Videos Collide in Real 3D Space, a very professionally presented evening of media-integrated performance art, purported to showcase “a new generation of media artists whose work explores the added value of their own physical presence… [in an] exploration of the moving image in real-life 3D space.”

Combining live action with video projections, monitors, and set design isn’t a new thing. But perhaps an evening focused exclusively on its possibilities is. Some of the works also had qualities that I associate with early performance art—elemental explorations of the body’s movements in space, modeling and mapping, traces of theater and dance. As a result, watching these performances unfold felt like a fresh experience of some sort, a youthful foray into something relatively new.

Johanna Reed’s performance of Wojciech Kosma’s “An intimate score for a projector” started the evening off in a solid way; lying on the stage, the artist balanced a projector on her stomach and breathed in and out, creating a trembling square of light on a screen while the sound of breathing was heard overhead. The simple effectiveness of this performance recalled the early in-studio works of Bruce Nauman.

Zeesy Powers engaged in some “synchronized live-animation compositing,” which meant that she synched her bodily movements to a pre-recorded series of video projections in order to tell a simple visual story. A woman cries blood, barfs up a huge amount of junk, blows a variety of stuff out of her ass, radiates a rainbow from her body, etc. The piece reminded me of a PBS Electric Company skit from the 70s, very after-school cute, but it was technically well done and held my attention.

In a similar vein, Megan Daalder’s “tribute to Karl Sims” found the artist acting out the movements of computer-modeled shapes projected on the screen. The parallel experience of rendered geometric block figures and a live human body moving in tandem was pretty compelling.

A couple of the works, which were the most theatrical in nature, involved heavy and convoluted plot lines that no one really seemed able to follow or care about much.
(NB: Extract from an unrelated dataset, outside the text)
Compound, Symmetry, System, Functional, E_vac − EF [eV]
ZrIr8P2, C2/m, (001) surface, ML-r2SCAN meta-GGA, 5.3
TiNb (102) surface, "P4/nmm, #129", -, ML-r2SCAN meta-GGA, 4.4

However, Joseph Gillette’s “newest episode of Party Food” did feature a really cool scene where the surfing protagonist has an epic confrontation with his evil father figure, and Ben Bigelow’s “intermedia theatre” had a lovely sequence that used Edward Hopper’s Night Hawks as its set. Matt Barton’s “Animatronics” completed the circle of nifty gimmicks by using a mechanical fox puppet to comment on channel-surfing fodder, à la Beavis and Butthead of old.

Finishing off the evening was Jeremy Bailey’s “Real-time software performance,” which was perhaps the most memorable one, as he succeeded immediately in convincing us that he was the whiniest and most annoying Canadian in history. He then dragged us into a dunce’s lecture on the “future of theatre,” which consisted of saccharine kitten videos from YouTube overlaid with cheap and cheesy interactive special effects. Controls for the effects were passed around to audience members, who gamely manipulated them.